» Exercise directions:
According to the news report on the PACE session, who heads the Assembly's observation mission that is to make public a report on the elections to the lower house of Russia's parliament?

» Given text:

---------------

The first this year session of the Parliamentary Assembly of the Council of Europe (PACE) is opening in France’s ‘eastern capital’ on Monday

STRASBOURG, January 23 (Itar-Tass) — The first this year session of the Parliamentary Assembly of the Council of Europe (PACE) is opening in France’s ‘eastern capital’ on Monday. Among the main topics on the agenda of the world's largest parliamentary forum is an urgent debate on the situation in Russia, reports on the functioning of democratic institutions in Ukraine and Belarus.

“The session is expected to become the hardest for the Russian delegation over the past several years,” a PACE official told Itar-Tass. “We expect an interesting discussion.”

Formally, the decision to hold urgent debate was to be made by the PACE Bureau in the first half of the day on Monday. This initiative had been put forward last December by PACE’s two commissions. However, few people in the Europe’s oldest political organisation doubt that the hearings on Russia with the adoption of a corresponding resolution will definitely take place.

Earlier, the Russian authorities repeatedly stated that there is no need to hold parliamentary hearings on the situation in Russia. Deputy head of the Russian delegation to PACE, chairman of the Duma Committee on CIS Affairs Leonid Slutsky said that “Moscow will press for holding the debate on this issue in the current format, not in the urgent debate format, which requires mandatory adoption of the resolution.” According to him, “there are no reasons” for an urgent debate.

Slutsky also noted that “a number of Russian and foreign NGOs, as well as a number of Russian political parties that have not passed to the State Duma, and other opposition public associations are artificially fanning tensions in Strasbourg on this issue.” “There is a threat that Russia’s dossier at the next three PACE sessions will be obviously overloaded, which is not conducive to normal working relations of the Russian delegates with their European counterparts,” the deputy head of the Russian delegation said.

In addition, the Assembly’s observation mission headed by Dutch MP Tiny Kox is to make public on Monday a report on the elections to the lower house of Russia’s parliament that were held last December. According to the preliminary findings of PACE observers, during the Duma election campaign “there were no equal opportunities for all political parties and the administrative resource was actively used.” According to some data, the document has an obviously critical nature, it in detail analyses numerous violations at the State Duma elections on December 4. However, Kox is certain, the task of the mission “is not to make assessments whether the elections were lawful or not.” “The PACE welcomes the Russian political circles’ recognition of the need of political reforms,” Kox said. “These changes should be serious and sustained and not turn into a kind of “survival mechanism.” The main conclusions of the observers also will be reflected in the PACE monitoring report on Russia that is to be adopted in June.

Georgia’s Minister of Foreign Affairs Grigol Vashadze is also to address the session participants. Speaking from the Assembly rostrum, he is expected to once again draw the attention of the European parliamentarians to the problem of territorial integrity of Georgia and the humanitarian consequences of the August 2008 war in the South Caucasus.

---------------

» Recorded data:
According to r2SCAN+rVV10, HfO2 (polar orthorhombic, No. 29) doped with Sc and Ta on 6.25% and 6.25% of the cation sites respectively (stress-free, one quasi-random Hf28Sc2Ta2O64 cell, single domain, axis 1 the long one and 3 along the polarization as counted from fluorite) (remark: not checked against measurements) has a piezoelectric modulus e33 of -1.38 C m⁻², a piezoelectric modulus e31 of -1.69 C m⁻², a piezoelectric modulus e32 of -1.47 C m⁻², a piezoelectric modulus e15 of -0.26 C m⁻² and a piezoelectric modulus e24 of 0.64 C m⁻².

According to GGA-PBEsol, indium-doped wurtzite GaN (16.7% of cation sites) ((0001) film at 0% biaxial strain, one quasi-random Ga40In8N48 cell, single domain) (remark: not checked against measurements) has a piezoelectric modulus e33 of 0.84 C m⁻², a piezoelectric modulus e31 of -0.46 C m⁻², a piezoelectric modulus e15 of -0.32 C m⁻² and an effective piezoelectric stress coefficient e31,f of a clamped film of -0.69 C m⁻².

At the DFT-LDA level, polar orthorhombic Hf0.5Zr0.5O2 (space group 29) with cation-site Be at 3.12% and compensating O vacancies on 1.56% of the O sublattice ((111) film at 0% biaxial strain, one quasi-random Zr16Hf15BeO63 cell, single domain, axis 1 the long one and 3 along the polarization as counted from fluorite) (remark: not checked against measurements) shows a piezoelectric modulus e33 of -1.55 C m⁻², a piezoelectric modulus e31 of -1.05 C m⁻², a piezoelectric modulus e32 of -1.48 C m⁻², a piezoelectric modulus e15 of -0.14 C m⁻² and a piezoelectric modulus e24 of 0.74 C m⁻².

At the HSE level, ZrO2 (polar orthorhombic, No. 29) doped with Gd and Ta on 3.12% and 3.12% of the cation sites respectively (stress-free, one quasi-random Zr30GdTaO64 cell, single domain, axis 1 the long one and 3 along the polarization as counted from fluorite) (remark: not checked against measurements) shows a piezoelectric modulus e33 of -1.48 C m⁻², a piezoelectric modulus e31 of -2.19 C m⁻², a piezoelectric modulus e32 of -1.82 C m⁻², a piezoelectric modulus e15 of -0.34 C m⁻² and a piezoelectric modulus e24 of 0.67 C m⁻².

At the r2SCAN+rVV10 level, wurtzite AlN with Mg on 16.7% of the cation sites and Ta on 8.33% of the cation sites ((0001) film at +1% biaxial strain, one quasi-random Al36Mg8Ta4N48 cell, single domain) (remark: not checked against measurements) shows a piezoelectric modulus e33 of 2.08 C m⁻², a piezoelectric modulus e31 of -0.52 C m⁻², a piezoelectric modulus e15 of -0.21 C m⁻² and an effective piezoelectric stress coefficient e31,f of a clamped film of -1.43 C m⁻².

According to r²SCAN, indium-doped wurtzite GaN (8.33% of cation sites) ((0001) film at +1% biaxial strain, one quasi-random Ga44In4N48 cell, single domain) (remark: not checked against measurements) has a piezoelectric modulus e33 of 0.90 C m⁻², a piezoelectric modulus e31 of -0.33 C m⁻², a piezoelectric modulus e15 of -0.24 C m⁻² and an effective piezoelectric stress coefficient e31,f of a clamped film of -0.56 C m⁻².

According to DFT-LDA, B4 AlN with 2.08% P occupancy of the anion site (stress-free, Al48PN47 cell, single domain) (remark: not checked against measurements) has a piezoelectric modulus e33 of 1.64 C m⁻², a piezoelectric modulus e31 of -0.64 C m⁻², a piezoelectric modulus e15 of -0.36 C m⁻² and an effective piezoelectric stress coefficient e31,f of a clamped film of -1.15 C m⁻².

At the r²SCAN level, HfO2:Sn (polar orthorhombic, Pca2_1) with Sn on 3.12% of cation sites and 1.56% of O sites vacant, the vacancies uncompensated (stress-free, one quasi-random Hf31SnO63 cell, single domain, axis 1 the long one and 3 along the polarization as counted from fluorite) (remark: not checked against measurements) shows a piezoelectric modulus e33 of -1.17 C m⁻², a piezoelectric modulus e31 of -1.89 C m⁻², a piezoelectric modulus e32 of -1.54 C m⁻², a piezoelectric modulus e15 of -0.33 C m⁻² and a piezoelectric modulus e24 of 0.62 C m⁻².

clean ruthenium (0001) surface, Hf(NO3)4 adsorbed on a full inhibitor layer of aniline (bound by aniline → C6H6N* + ½ H2; 1.9 per nm²), cell footprint 1.57 nm², gas pressure set to 10 Pa | transition-state theory on optB88-vdW//r2SCAN+rVV10 (remark: not checked against measurements; with estimated vibrations) | log10 of the equilibrium fractional coverage by the intact molecule, ignoring reactions (250 °C) 0.0
clean tungsten (110) surface, isopropoxodimethylaluminium adsorbed on a full inhibitor layer of butanethiol (bound by BuSH → C4H9* + S* + ½ H2; 2.7 per nm²), less one molecule per cell,, cell footprint 1.48 nm², gas pressure set to 10 Pa | transition-state theory on optB88-vdW//r2SCAN+rVV10 (remark: not checked against measurements; with estimated vibrations) | log10 of the equilibrium fractional coverage by the intact molecule, ignoring reactions (250 °C) 0.0
hydroxylated monoclinic ZrO2(-111), with 4.5 bridging OH per nm², tricarbonyl(trimethylenemethane)ruthenium adsorbed on a full inhibitor layer of trimethoxy(propyl)silane (bound by Si(nPr)(OMe)3 + H* → SiC5H13O2* + CH4O; 2.3 per nm²), 1.33 nm² cell, gas at 10 Pa | transition-state theory on rev-vdW-DF2//r2SCAN+rVV10 (remark: not checked against measurements; with estimated vibrations) | log10 of the equilibrium fractional coverage by the intact molecule, ignoring reactions (250 °C) -10.7
amorphous Al2O3 with 7.2 OH per nm², HfCl4 adsorbed on a full inhibitor layer of butylphosphonic acid (bound by BuPO3H2 + OH* → PC4H10O3* + H2O; 5.4 per nm²), less one molecule per cell,, 1.11 nm² cell, gas at 10 Pa | transition-state theory on rev-vdW-DF2//r2SCAN+rVV10 (remark: not checked against measurements; it binds more strongly between the inhibitors; one patch of a glass that a learned potential made; rates may be too high at low temperature; the reference layer relaxed to a lower form; the slab has a lower form; with estimated vibrations) | log10 of the equilibrium fractional coverage by the intact molecule, ignoring reactions (250 °C) -6.9
amorphous Si₃N₄ film surface with NH₂ and NH site densities of 4.3 and 4.3 nm⁻², respectively, HfCl4 adsorbed on a full inhibitor layer of butylamine (bound by BuNH2 → C4H11N*; 1.7 per nm²), less one molecule per cell,, cell footprint 1.16 nm², gas pressure set to 10 Pa | transition-state theory on optB88-vdW//r2SCAN+rVV10 (remark: not checked against measurements; one patch of a glass that a learned potential made; the slab has a lower form; with estimated vibrations) | log10 of the equilibrium fractional coverage by the intact molecule, ignoring reactions (250 °C) 0.0
H-passivated Si(110) with a single H bonded to every outermost Si atom, GeH4 adsorbed, cell footprint 1.25 nm², gas pressure set to 10 Pa | transition-state theory on HSE06-D3(BJ)//r2SCAN+rVV10 (remark: not checked against measurements) | log10 of the equilibrium fractional coverage by the intact molecule, ignoring reactions (250 °C) -8.2
methylated amorphous SiO2 (a model of SiOCH), with 2.8 Si-CH3 and 1.4 OH per nm², H2 adsorbed on a full inhibitor layer of butylphosphonic acid (bound by BuPO3H2 + OH* → PC4H10O3* + H2O; 0.7 per nm²), 1.45 nm² cell, gas at 10 Pa | transition-state theory on optB88-vdW//r2SCAN+rVV10 (remark: r2SCAN+rVV10 missed its lab check on layers' densities and losses; one patch of a glass that a learned potential made; the slab may have a lower form) | log10 of the equilibrium fractional coverage by the intact molecule, ignoring reactions (250 °C) -7.6
Cu2O(100) with 5.6 bridging OH per nm² (a model of copper's native oxide), H2O adsorbed on a full inhibitor layer of acetic acid (bound by AcOH + OH* → C2H3O2* + H2O; 5.6 per nm²), 1.43 nm² cell, gas at 10 Pa | transition-state theory on r2SCAN+rVV10 (remark: this method missed its lab check on layers' densities and losses; the reference surface relaxed to a lower form) | log10 of the equilibrium fractional coverage by the intact molecule, ignoring reactions (250 °C) -8.2
amorphous HfO₂ surface bearing 6.7 OH groups per nm², (cyclopentadienyl)tris(dimethylamido)hafnium adsorbed on a full inhibitor layer of hexanethiol (bound by HexSH + OH* → C6H13S* + H2O; 4.2 per nm²), less one molecule per cell,, cell footprint 1.19 nm², gas pressure set to 10 Pa | transition-state theory on rev-vdW-DF2//r2SCAN+rVV10 (remark: not checked against measurements; one patch of a glass that a learned potential made; the reference layer relaxed to a lower form; with estimated vibrations) | log10 of the equilibrium fractional coverage by the intact molecule, ignoring reactions (250 °C) -8.0
bare Ta(110), butanethiol adsorbed, 1.23 nm² cell, gas at 10 Pa | transition-state theory on rev-vdW-DF2//r2SCAN+rVV10 (remark: this method missed its lab check on desorption) | log10 of the equilibrium fractional coverage by the intact molecule, ignoring reactions (250 °C) 0.0
clean molybdenum (110) surface, bis(tert-butylimido)bis(dimethylamido)molybdenum adsorbed on a full inhibitor layer of acetylacetone (enol) (bound by Hacac → C5H7O2* + ½ H2; 3.3 per nm²), less one molecule per cell,, cell footprint 1.54 nm², gas pressure set to 10 Pa | transition-state theory on optB88-vdW//r2SCAN+rVV10 (remark: not checked against measurements; with estimated vibrations) | log10 of the equilibrium fractional coverage by the intact molecule, ignoring reactions (250 °C) -5.8
amorphous Ta₂O₅ surface bearing 4.7 OH groups per nm², dimethylbis(methylcyclopentadienyl)hafnium adsorbed, cell footprint 1.27 nm², gas pressure set to 10 Pa | transition-state theory on HSE06-D3(BJ)//r2SCAN+rVV10 (remark: not checked against measurements; one patch of a glass that a learned potential made; the slab has a lower form) | log10 of the equilibrium fractional coverage by the intact molecule, ignoring reactions (250 °C) -0.1
bare TiN(100), imidazole adsorbed, 1.16 nm² cell, gas at 10 Pa | transition-state theory on r2SCAN+rVV10 (remark: not checked against measurements; its electronic state is in doubt) | log10 of the equilibrium fractional coverage by the intact molecule, ignoring reactions (250 °C) -2.4
clean copper (111) surface, tricarbonyl(2,3-dimethylbutadiene)ruthenium adsorbed on a full inhibitor layer of acetylacetone (enol) (bound by Hacac → C5H7O2* + ½ H2; 2.7 per nm²), less one molecule per cell,, cell footprint 1.48 nm², gas pressure set to 10 Pa | transition-state theory on optB88-vdW//r2SCAN+rVV10 (remark: not checked against measurements; the inhibitors move aside, over an unknown barrier; with estimated vibrations) | log10 of the equilibrium fractional coverage by the intact molecule, ignoring reactions (250 °C) -4.3
amorphous InGaZnO₄ surface bearing 6.9 OH groups per nm², (dimethylamino)trimethylsilane adsorbed, cell footprint 1.16 nm², gas pressure set to 10 Pa | transition-state theory on HSE06-D3(BJ)//r2SCAN+rVV10 (remark: not checked against measurements; one patch of a glass that a learned potential made; the slab has a lower form) | log10 of the equilibrium fractional coverage by the intact molecule, ignoring reactions (250 °C) -5.5
4H-SiC(0001), with one OH on each top Si atom, MoCl5 adsorbed, 0.98 nm² cell, gas at 10 Pa | transition-state theory on r2SCAN+rVV10 (remark: not checked against measurements; on the hexagonally stacked one of this polytype's two terraces) | log10 of the equilibrium fractional coverage by the intact molecule, ignoring reactions (250 °C) -9.0
wurtzite-type CoO(0001) surface with a bridging OH coverage of 5.7 nm⁻² (model of the native oxide of Co), bis(ethylcyclopentadienyl)ruthenium adsorbed on a full inhibitor layer of aniline (bound by aniline + OH* → C6H6N* + H2O; 3.6 per nm²), cell footprint 1.40 nm², gas pressure set to 10 Pa | transition-state theory on optB88-vdW//r2SCAN+rVV10 (remark: not checked against measurements; this method nearly closes the oxide's gap; with estimated vibrations) | log10 of the equilibrium fractional coverage by the intact molecule, ignoring reactions (250 °C) -5.9
clean (001) surface of C54-TiSi₂, tricarbonyl(trimethylenemethane)ruthenium adsorbed on a full inhibitor layer of butanethiol (bound by BuSH → C4H9S* + H*; 5.1 per nm²), cell footprint 1.57 nm², gas pressure set to 10 Pa | transition-state theory on rev-vdW-DF2//r2SCAN+rVV10 (remark: not checked against measurements; the slab has a lower form; with estimated vibrations) | log10 of the equilibrium fractional coverage by the intact molecule, ignoring reactions (250 °C) -11.3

Simulation summary

Q: What does RS-DDH+SOC give for Ne (Im-3m)?
A: The calculated band gap Eg is 21.1 eV.
Experimentally, Ne (solid, Fm-3m) has a band gap of 21.6 eV.

Q: What does PBEsol+SOC give for B19 TiAu (Pmma) (-1.5% [010] uniaxial strain)?
A: The calculated band gap Eg is 0.0 eV.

DFT results

With r²SCAN, we obtain for LiTaSe₃ (#5) a calculated minimum direct band gap of 0.81 eV and a calculated band gap including spin-orbit coupling of 0.66 eV.
Calculations on BaCrSe₂ (#129) with HSE yield a calculated minimum direct band gap of 0.78 eV.
With HSE, we obtain for K₂Zr₃OF₁₂ (#166) a calculated minimum direct band gap of 7.66 eV and a calculated band gap including spin-orbit coupling of 7.65 eV.
With r²SCAN, we obtain for BaCm(CO₃)₂F (#166) a calculated minimum direct band gap of 4.28 eV.
Calculations on TlPm(SeO₃)₂ (#15) with r²SCAN (remark: 4f levels left out) yield a calculated minimum direct band gap of 4.04 eV, a calculated band gap including spin-orbit coupling of 3.95 eV and a calculated lowest direct energy gap with spin–orbit effects of 3.96 eV.
With HSE, we obtain for GaAsSeS₃ (#1) a calculated minimum direct band gap of 2.72 eV and a calculated band gap including spin-orbit coupling of 2.29 eV.
With HSE, we obtain for Na₃In₃VCl₈ (#166) a calculated minimum direct band gap of 2.34 eV.
With HSE, we obtain for YScNpO6 (P-31c) a calculated minimum direct band gap of 3.87 eV.
With HSE, we obtain for NaAg₅Br₆ (#12) a calculated minimum direct band gap of 2.43 eV and a calculated band gap including spin-orbit coupling of 2.33 eV.
Calculations on Rb₃La₂CeS₆ (#12) with HSE yield a calculated minimum direct band gap of 3.04 eV.
With HSE, we obtain for NaLa₂GaS₅ (#36) a calculated minimum direct band gap of 2.28 eV and a calculated band gap including spin-orbit coupling of 2.15 eV.
With HSE, we obtain for Rb₂NpO₄ (#139) a calculated minimum direct band gap of 3.47 eV.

---------------

» Response for this exercise:
Dutch MP Tiny Kox